Description
Describe the bug
I have a 266 MB zip file, from which I only need to extract a 1 kB file. The rest of the files in the archive are irrelevant at this stage in the program.
However, opening the zip file using ZipArchive::new(file)
takes about 7 seconds. It's a lot faster the second time round, because of Linux's filesystem cache.
I traced the root cause to Zip32CentralDirectoryEnd::find_and_parse
, which locates the "end of central directory record" very quickly at the end of the file, but then keeps scanning backwards through the entire file to find another one.
To Reproduce
Have a large zip file:
$ ls -lh archive.zip
-rw-r--r-- 1 thomas thomas 266M Aug 8 12:20 archive.zip
$ cargo build --release
$ echo 3 | sudo tee /proc/sys/vm/drop_caches # Flush filesystem cache (Linux only)
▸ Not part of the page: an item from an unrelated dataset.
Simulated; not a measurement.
{"formula": "Hf3GeO8", "space_group": "P-43m", "property": "point defect", "of": {"defect": "Al on Hf's site"}, "method": {"name": "HSE06 supercell at one k-point, with the atoms held where r²SCAN left them after a search in PBEsol, and corrected for its size", "program": "VASP 6.6.1, with our DFT code for the band gap and the permittivities, and pydefect 0.10.1 for the correction", "known_error": "Only two deep acceptors' levels were checked, which were 0.06 and 0.13 eV deeper than measured; it binds localised holes less deeply than our study in r²SCAN, by up to 2 eV in the widest gaps."}, "notes": ["Charges from +1 to −1 were calculated, in a supercell of 96 atoms whose images lie 10.1 Å apart. There, at one mean-value k-point, away from Γ, VASP relaxed nine defect structures with PBEsol, and then, with r²SCAN, the best at each charge that the defect held. A relaxation stops, often at its first step in the second functional, once it is predicted to gain under 4 meV more in the first or 8 meV in the second, and that gain is counted. One that runs out of steps may have up to 50 meV left. The size correction (after Kumagai and Oba) uses a static permittivity of 19.7.", "VASP then ran HSE06 on four of the defect's structures and on the perfect cell, with the atoms held. Those are the states that were stable in r²SCAN or might become so, and the hybrid hasn't tested any other charge. The valence-band top is the perfect cell's highest level, moved by r²SCAN's step from its k-point to the true top, and the gap of 6.1 eV is HSE06's by our DFT code. These values leave out spin–orbit coupling, which hardly changes the ground state's gap.", "This Al has no valence electron left to give once the defect's charge is −1, so at +1 the further holes are on the host's atoms. Only the nearest neighbours are listed, so longer bonds may be left out.", "The remaining notes are on the crystal's structure and ground state.", "The gap in r²SCAN is typically 20 to 30% too narrow, by our tests."], "caution": "Some of these results are doubtful; see the notes after them.", "values": {"host_band_gap_eV": 6.1, "stable_charges": [1, -1], "transition_levels": [{"charges": "+1/-1", "above_valence_band_eV": 1.35, "below_conduction_band_eV": 4.75}]}, "structure": {"cell": {"a": 5.036}, "sites": [["Hf", "3c", 0, 0.5, 0.5], ["Ge", "1a", 0, 0, 0], ["O", "4e", 0.2043, 0.2043, 0.2043], ["O", "4e", 0.6997, 0.6997, 0.6997]], "relaxed_in": "r²SCAN", "starting_structure": "a calculated one from the Alexandria database"}, "ground_state": {"method": "r²SCAN", "program": "our DFT code", "energy_above_hull_meV_per_atom": 13, "magnetic_order": "none"}, "notes_on_the_results": {"notes": ["As the Fermi level rises through the gap, the defect's charge goes from +1 to −1. (+1/−1) lies 1.35 eV above the valence-band top and 4.75 eV below the conduction-band bottom. It takes more than one electron at once (negative U), and there the charge 0 lies 0.25 eV higher.", "Counting from the valence-band top, the study from r²SCAN's energies, in the same gap, has (+1/0) unsettled at 1.11 eV; (0/−1) at 1.34 eV. That study's energy at a charge of 0 isn't plain r²SCAN's, whose self-interaction tends to spread a carrier. The trapped hole's energy is taken from its orbital, as calculated in the same structure without that carrier.", "At a charge of −1, it has 6 O at 1.89 to 2.51 Å, where Hf had 8 O at 2.08 to 2.34 Å (of which 2 O are now 2.61 Å away). At a charge of +1, it has 6 O at 1.78 to 2.14 Å, where Hf had 8 O at 2.08 to 2.34 Å (of which 2 O are now 2.96 Å away), and lies 0.4 Å off the site, and two O have formed a bond of 1.53 Å.", "At a charge of +1, HSE06 leaves a force of 0.8 eV/Å, net of any in the perfect cell, on an atom, so that state might gain up to some tenths of an eV by relaxing. With self-interaction taken out, the study in r²SCAN traps a hole 1.34 eV from the valence-band top, at a charge of 0. Methods can differ by half an eV or more on such a carrier, even on one structure.", "HSE06 often makes so wide a gap too narrow, by a few tenths of an eV or, in the widest, by over 2 eV, so levels may lie further from one edge or both than is given, and one just inside the true gap may be missed.", "Another form of this crystal is 1 meV per atom lower, so this one may be unstable to a distortion that this supercell can't hold."]}, "run_times": {"this_property": ["Our DFT code, r²SCAN single point (12 atoms, 5×5×5 k-mesh): 7 s on 4 vCPUs (AMD EPYC).", "Our DFT code, HSE06 single point with band energies (12 atoms, 54 k-points, bands at 1 k-point): 20 s on 16 vCPUs (AMD EPYC).", "Our DFT code, r²SCAN single point with band energies (12 atoms, 128 k-points, bands at 4 k-points): 7 s on 4 vCPUs (AMD EPYC).", "Our DFT code, r²SCAN DFPT Γ-point phonons, permittivity and Born charges with their ground state (12 atoms, 5×5×5 k-mesh, further k-points of its own for the field's response): 22 s on 16 vCPUs (AMD EPYC).", "pydefect, finite-size charge corrections, 18 runs: 2 to 5 s each on 4 vCPUs, summing to 60 s.", "Its runs, timed or not, include those on the perfect crystal, and the semilocal search for the defect's structures."]}}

$ time target/release/repro
real 0m6.714s
user 0m0.560s
sys 0m1.293s
Use this as the main program:
fn main() {
let file = std::fs::File::open("archive.zip").unwrap();
let archive = zip::ZipArchive::new(file).unwrap();
}
Expected behavior
Extracting a single 1 kB file from a large archive should be possible quickly. unzip
can do it:
$ echo 3 | sudo tee /proc/sys/vm/drop_caches
$ time unzip -l archive.zip
Archive: archive.zip
Length Date Time Name
--------- ---------- ----- ----
...
--------- -------
1228949561 9 files
real 0m0.012s
user 0m0.005s
sys 0m0.000s
$ echo 3 | sudo tee /proc/sys/vm/drop_caches
$ time unzip archive.zip some_file.txt
Archive: archive.zip
inflating: some_file.txt
real 0m0.012s
user 0m0.000s
sys 0m0.005s
Version
zip 2.1.6. This is also happening in 2.1.4, but not in 2.1.3. I think cb2d7ab or 9bf914d is the cause, but I haven't dug deeper.